Re: devel/llvm13 failed to reclaim memory on 8 GB Pi4 running -current

From: Mark Millard <marklmi_at_yahoo.com>
Date: Thu, 27 Jan 2022 20:12:20 UTC

On 2022-Jan-27, at 11:31, Mark Millard <marklmi@yahoo.com> wrote:

> On 2022-Jan-27, at 08:45, bob prohaska <fbsd@www.zefox.net> wrote:
> 
>> Attempts to compile devel/llvm13 on a Pi4 running -current (updated
>> on 20220126) with 8 GB of RAM and 8 GB of swap has failed on two occasions using 
>> make -DBATCH > make.log & 
>> in /usr/ports/devel/llvm13 using the system compiler. The system is
>> self-hosted. 

Context question: ZFS? UFS?

(In things involving memory usage issues, knowing which is
always appropriate because of differences in memory use
patterns.)

>> The first failure reported clang error 139, but the second
>> was different, reporting only:
>> FAILED: tools/flang/lib/Evaluate/CMakeFiles/obj.FortranEvaluate.dir/check-expression.cpp.o
>> along with a console report of
>> +swap_pager: indefinite wait buffer: bufobj: 0, blkno: 1258432, size: 4096
>> +swap_pager: indefinite wait buffer: bufobj: 0, blkno: 627221, size: 8192
>> +swap_pager: indefinite wait buffer: bufobj: 0, blkno: 240419, size: 4096
>> +swap_pager: out of swap space
> 
> In recent builds, such as yours, the above "out of swap" is a
> misnomer but is very interesting for what it is actually about.
> 
> Mark Johnston later wrote on 2022-Jan-15 about his "git:
> 4a864f624a70 - main - vm_pageout: Print a more accurate message
> to the console before an OOM kill" that produced the above report
> of "out of swap space":
> 
> QUOTE
> Hmm, those cases should likely be changed from "out of swap space" to
> "failed to allocate swap metadata" or something like that.
> END QUOTE
> 
> Your context proves the metadata problem really happens, so
> the messaging should be fixed to not be misleading.
> 
> In my builds I've code that is more explicit:
> 
> diff --git a/sys/vm/swap_pager.c b/sys/vm/swap_pager.c
> index 01cf9233329f..280621ca51be 100644
> --- a/sys/vm/swap_pager.c
> +++ b/sys/vm/swap_pager.c
> @@ -2091,6 +2091,7 @@ swp_pager_meta_build(vm_object_t object, vm_pindex_t pindex, daddr_t swapblk)
>                                   0, 1))
>                                       printf("swap blk zone exhausted, "
>                                           "increase kern.maxswzone\n");
> +                               printf("swp_pager_meta_build: swap blk uma zone exhausted\n");
>                               vm_pageout_oom(VM_OOM_SWAPZ);
>                               pause("swzonxb", 10);
>                       } else
> @@ -2121,6 +2122,7 @@ swp_pager_meta_build(vm_object_t object, vm_pindex_t pindex, daddr_t swapblk)
>                                   0, 1))
>                                       printf("swap pctrie zone exhausted, "
>                                           "increase kern.maxswzone\n");
> +                               printf("swp_pager_meta_build: swap pctrie uma zone exhausted\n");
>                               vm_pageout_oom(VM_OOM_SWAPZ);
>                               pause("swzonxp", 10);
>                       } else
> 
> The "metadata" is the "swap blk uma zone" and "swap pctrie
> uma zone". Unfortuantely, which got the failure is not still
> indicated in the standard builds.
> 
>> +swp_pager_getswapspace(12): failed
>> +pid 61012 (c++), jid 0, uid 0, was killed: failed to reclaim memory
> 
> Abssent being able to swap, it tries to reclaim --and that
> too failed.
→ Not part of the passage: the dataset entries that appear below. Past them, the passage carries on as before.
Relaxed crystal structures

LiCN (Pnma), relaxed in r2SCANh:
{"group": "Pnma", "cell": {"a": 8.679, "b": 3.659, "c": 6.586}, "sites": [["Li", "4c", 0.1241, 0.25, 0.0247], ["C", "4c", 0.306, 0.25, 0.24], ["N", "4c", 0.4048, 0.25, 0.3595]]}

Relaxed crystal structures

Rb2FeO3 (C2/m), relaxed in r2SCAN+U:
{"group": "C2/m", "cell": {"a": 10.847, "b": 5.916, "c": 8.214, "beta": 111.19}, "sites": [["Rb", "4i", 0.6689, 0, 0.1008], ["Rb", "4i", 0.659, 0, 0.6045], ["Fe", "4i", 0.0147, 0, 0.1696], ["O", "4i", 0.1337, 0, 0.0397], ["O", "8j", 0.0449, 0.2361, 0.2992]]}
Relaxed structures: BaGa2As2

Biaxial strain was applied to BaGa2As2 in the (010) plane. Positive strain is tensile. The atoms and the rest of the lattice relaxed, so that the only stress is the imposed one.

BaGa2As2 (P21/c), -1.5% biaxial strain in the (010) plane, relaxed in PBEsol (GPAW):
{"group": "P2_1/c", "cell": {"a": 7.338, "b": 9.995, "c": 7.523, "beta": 115.59}, "sites": [["As", "4e", 0.2191, 0.1109, 0.5338], ["As", "4e", 0.2726, 0.6821, 0.4554], ["Ba", "4e", 0.4096, 0.1001, 0.2161], ["Ga", "4e", 0.0541, 0.711, 0.6308], ["Ga", "4e", 0.0631, 0.0117, 0.7426]]}

BaGa2As2 (P21/c), -3% biaxial strain in the (010) plane, relaxed in PBEsol (GPAW):
{"group": "P2_1/c", "cell": {"a": 7.226, "b": 10.126, "c": 7.409, "beta": 115.59}, "sites": [["As", "4e", 0.2227, 0.111, 0.5355], ["As", "4e", 0.2735, 0.68, 0.4582], ["Ba", "4e", 0.4099, 0.1014, 0.2151], ["Ga", "4e", 0.0523, 0.712, 0.6334], ["Ga", "4e", 0.062, 0.0114, 0.7432]]}

BaGa2As2 (P21/c), -4.5% biaxial strain in the (010) plane, relaxed in PBEsol (GPAW):
{"group": "P2_1/c", "cell": {"a": 7.114, "b": 10.263, "c": 7.294, "beta": 115.59}, "sites": [["As", "4e", 0.2264, 0.1113, 0.5378], ["As", "4e", 0.2741, 0.6776, 0.4614], ["Ba", "4e", 0.4106, 0.1026, 0.2146], ["Ga", "4e", 0.0503, 0.713, 0.6364], ["Ga", "4e", 0.0603, 0.0112, 0.7437]]}

BaGa2As2 (P21/c), -4.5% biaxial strain in the (010) plane, other dimensions held, relaxed in PBEsol (GPAW):
{"group": "P2_1/c", "cell": {"a": 7.114, "b": 9.871, "c": 7.294, "beta": 115.59}, "sites": [["As", "4e", 0.2225, 0.1199, 0.5425], ["As", "4e", 0.2875, 0.6894, 0.4557], ["Ba", "4e", 0.4014, 0.088, 0.2163], ["Ga", "4e", 0.0584, 0.7049, 0.6274], ["Ga", "4e", 0.0622, 0.0041, 0.7428]]}

Relaxed crystal structures

MgCdZn2S4 (I-4), relaxed in r2SCAN+rVV10:
{"group": "I-4", "cell": {"a": 5.583, "c": 10.997}, "sites": [["Mg", "2a", 0, 0, 0], ["Cd", "2c", 0, 0.5, 0.25], ["Zn", "2b", 0, 0, 0.5], ["Zn", "2d", 0, 0.5, 0.75], ["S", "8g", 0.2427, 0.2731, 0.8783]]}

LiMgCdAlS4 (Pc), relaxed in r2SCAN+rVV10:
{"group": "Pn", "cell": {"a": 7.869, "b": 6.832, "c": 6.409, "beta": 90.09}, "sites": [["Al", "2a", 0, 0.8279, 0.5], ["Cd", "2a", 0.0007, 0.1556, 0.0011], ["Li", "2a", 0.2476, 0.3319, 0.5015], ["Mg", "2a", 0.7523, 0.3317, 0.5017], ["S", "2a", -0.0026, 0.8122, 0.1486], ["S", "2a", 0.0022, 0.1433, 0.6037], ["S", "2a", 0.2693, 0.3303, 0.1245], ["S", "2a", 0.7319, 0.3311, 0.1202]]}

LiMg4Cd2AlTe8 (I-4m2), relaxed in r2SCAN+rVV10:
{"group": "I-4m2", "cell": {"a": 9.04, "c": 12.785}, "sites": [["Al", "2a", 0, 0, 0], ["Li", "2b", 0, 0, 0.5], ["Cd", "4f", 0, 0.5, 0.017], ["Mg", "8h", 0.2418, 0.7418, 0.25], ["Te", "8i", 0.2415, 0, 0.1199], ["Te", "8i", 0.2355, 0, 0.6243]]}

LiMgCdAlTe4 (I-4), relaxed in r2SCAN+rVV10:
{"group": "I-4", "cell": {"a": 6.316, "c": 12.665}, "sites": [["Mg", "2a", 0, 0, 0], ["Cd", "2c", 0, 0.5, 0.25], ["Li", "2b", 0, 0, 0.5], ["Al", "2d", 0, 0.5, 0.75], ["Te", "8g", 0.2396, 0.2695, 0.8743]]}

CdZn2BeTe4 (I-42m), relaxed in r2SCAN+rVV10:
{"group": "I-42m", "cell": {"a": 6.115, "c": 11.952}, "sites": [["Be", "2a", 0, 0, 0], ["Cd", "2b", 0, 0, 0.5], ["Zn", "4d", 0, 0.5, 0.25], ["Te", "8i", 0.2251, 0.2251, 0.1245]]}

CdBe3S4 (I-42m), relaxed in r2SCAN+rVV10:
{"group": "I-42m", "cell": {"a": 5.14, "c": 10.056}, "sites": [["Cd", "2a", 0, 0, 0], ["Be", "2b", 0, 0, 0.5], ["Be", "4d", 0, 0.5, 0.25], ["S", "8i", 0.2805, 0.2805, 0.1376]]}

CdZnBe2Te4 (I-4), relaxed in r2SCAN+rVV10:
{"group": "I-4", "cell": {"a": 6.004, "c": 11.728}, "sites": [["Cd", "2a", 0, 0, 0], ["Zn", "2c", 0, 0.5, 0.25], ["Be", "2b", 0, 0, 0.5], ["Be", "2d", 0, 0.5, 0.75], ["Te", "8g", 0.2613, 0.2879, 0.8703]]}

CdZn2BeS4 (I-42m), relaxed in r2SCAN+rVV10:
{"group": "I-42m", "cell": {"a": 5.416, "c": 10.422}, "sites": [["Be", "2a", 0, 0, 0], ["Cd", "2b", 0, 0, 0.5], ["Zn", "4d", 0, 0.5, 0.25], ["S", "8i", 0.2185, 0.2185, 0.1242]]}

CdZnBe2S4 (Pc), relaxed in r2SCAN+rVV10:
{"group": "Pn", "cell": {"a": 7.425, "b": 6.322, "c": 6.057, "beta": 89.92}, "sites": [["Cd", "2a", 0.625, 0.8385, 0], ["Zn", "2a", 0.8783, 0.3392, -0.0032], ["Be", "2a", 0.1268, 0.8184, -0.0035], ["Be", "2a", 0.3756, 0.3296, -0.0041], ["S", "2a", 0.1109, 0.7925, 0.3457], ["S", "2a", 0.405, 0.3251, 0.3447], ["S", "2a", 0.6419, 0.8536, 0.4137], ["S", "2a", 0.8478, 0.3566, 0.3798]]}

CdZn2Be2S5 (P21), relaxed in r2SCAN+rVV10:
{"group": "P2_1", "cell": {"a": 6.33, "b": 6.099, "c": 9.885, "beta": 108.75}, "sites": [["Zn", "2a", 0.3342, 0, 0.0058], ["Be", "2a", 0.9265, 0.0017, 0.2113], ["Be", "2a", 0.5279, -0.0035, 0.4001], ["Zn", "2a", 0.134, 0.0001, 0.5903], ["Cd", "2a", 0.7337, 0.0019, 0.7951], ["S", "2a", 0.3107, 0.3766, 0.9729], ["S", "2a", 0.8982, 0.3452, 0.203], ["S", "2a", 0.5405, 0.3446, 0.4278], ["S", "2a", 0.1574, 0.3827, 0.6097], ["S", "2a", 0.744, 0.4134, 0.7851]]}

CdZnBe3S5 (P21), relaxed in r2SCAN+rVV10:
{"group": "P2_1", "cell": {"a": 6.23, "b": 5.988, "c": 9.649, "beta": 108.87}, "sites": [["Be", "2a", 0.3372, -0.0038, 0.9958], ["Cd", "2a", 0.9304, 0.0029, 0.1969], ["Zn", "2a", 0.5384, 0.0009, 0.4023], ["Be", "2a", 0.1316, -0.0012, 0.6068], ["Be", "2a", 0.7182, 0, 0.8003], ["S", "2a", 0.3661, 0.3513, 0.0262], ["S", "2a", 0.9427, 0.4207, 0.1968], ["S", "2a", 0.5421, 0.3882, 0.3889], ["S", "2a", 0.1099, 0.3475, 0.5713], ["S", "2a", 0.7002, 0.3514, 0.8151]]}

CdZnBe3S5 (P21), relaxed in HSEsol:
{"group": "P2_1", "cell": {"a": 6.204, "b": 5.955, "c": 9.597, "beta": 108.87}, "sites": [["Be", "2a", 0.3369, -0.0038, 0.9953], ["Cd", "2a", 0.9308, 0.0023, 0.1967], ["Zn", "2a", 0.5387, 0.0006, 0.4022], ["Be", "2a", 0.1316, -0.0014, 0.607], ["Be", "2a", 0.7187, -0.0004, 0.8008], ["S", "2a", 0.3659, 0.3516, 0.0255], ["S", "2a", 0.9429, 0.4194, 0.1969], ["S", "2a", 0.542, 0.3891, 0.3882], ["S", "2a", 0.109, 0.3476, 0.5719], ["S", "2a", 0.7014, 0.3513, 0.8159]]}

CdZnBe3S5 (P1), relaxed in r2SCAN+rVV10:
{"group": "P1", "cell": {"a": 6.344, "b": 6.241, "c": 5.182, "alpha": 114.57, "beta": 114.12, "gamma": 80.95}, "sites": [["Cd", "1a", 0, 0, 0], ["Zn", "1a", 0.7865, 0.585, 0.1834], ["Be", "1a", 0.2078, 0.3936, 0.7943], ["Be", "1a", 0.3983, 0.7906, 0.5969], ["Be", "1a", 0.585, 0.2018, 0.391], ["S", "1a", 0.1227, 0.6617, 0.6199], ["S", "1a", 0.3348, 0.102, 0.5017], ["S", "1a", 0.4751, 0.4908, 0.2477], ["S", "1a", 0.6538, 0.9044, 0.0458], ["S", "1a", 0.8921, 0.3123, 0.7873]]}

CdZnBe3S5 (P1), relaxed in r2SCAN+rVV10:
{"group": "P1", "cell": {"a": 6.23, "b": 5.976, "c": 9.671, "alpha": 89.99, "beta": 108.92, "gamma": 90.01}, "sites": [["Be", "1a", 0.335, 0, 0.994], ["Cd", "1a", 0.931, 0.0094, 0.2002], ["Zn", "1a", 0.5386, 0.0073, 0.4008], ["Be", "1a", 0.1268, 0.0066, 0.6145], ["Be", "1a", 0.7298, 0.0056, 0.8079], ["Be", "1a", 0.6679, 0.5019, 0.0108], ["Zn", "1a", 0.0703, 0.5071, 0.8105], ["Cd", "1a", 0.4654, 0.5069, 0.6048], ["Be", "1a", 0.8682, 0.5065, 0.3994], ["Be", "1a", 0.2766, 0.5068, 0.1912], ["S", "1a", 0.3539, 0.3615, 0.0118], ["S", "1a", 0.9461, 0.4277, 0.2049], ["S", "1a", 0.5379, 0.3925, 0.3746], ["S", "1a", 0.0834, 0.3565, 0.5914], ["S", "1a", 0.7424, 0.3569, 0.8356], ["S", "1a", 0.6357, 0.8571, 0.9772], ["S", "1a", 0.0591, 0.8973, 0.8068], ["S", "1a", 0.4596, 0.9256, 0.6151], ["S", "1a", 0.8923, 0.8555, 0.4325], ["S", "1a", 0.2987, 0.8592, 0.1841]]}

That finally leads to the kills.
> 
>> Swap use peaked a little over 50%.
> 
> So at around 50% "swap blk uma zone" and/or "swap pctrie uma zone"
> had problems, probably fragmentation related problems.
> 
>> After the first failure a restart
>> of make using MAKE_JOBS_UNSAFE=yes ran to completion with one thread.
>> 
>> A copy of the build log, logging script and other notes is at
>> http://www.zefox.net/~fbsd/rpi4/20220127/
>> 
>> Clang error 139 has been seen several times during make buildworld on a Pi3 running
>> stable/13 with 2 GB of swap as well. Perhaps the two failures are related. The Pi3 
>> failures didn't report out of swap, all were clang error 139 with "failed to reclaim 
>> memory". Even with only 1 thread (j1) the failure reproduced.
>> 
> 
> Note in your report above: obj.FortranEvaluate.dir
> 
> If you use the options to disable building flang (a.k.a.,
> the Fortran compiler build), your builds on the RPi4B
> will likely work in the current configuration.
> 
> But it looks like you have identified a test context
> for the "swap blk uma zone" and "swap pctrie uma zone"
> handling.


===
Mark Millard
marklmi at yahoo.com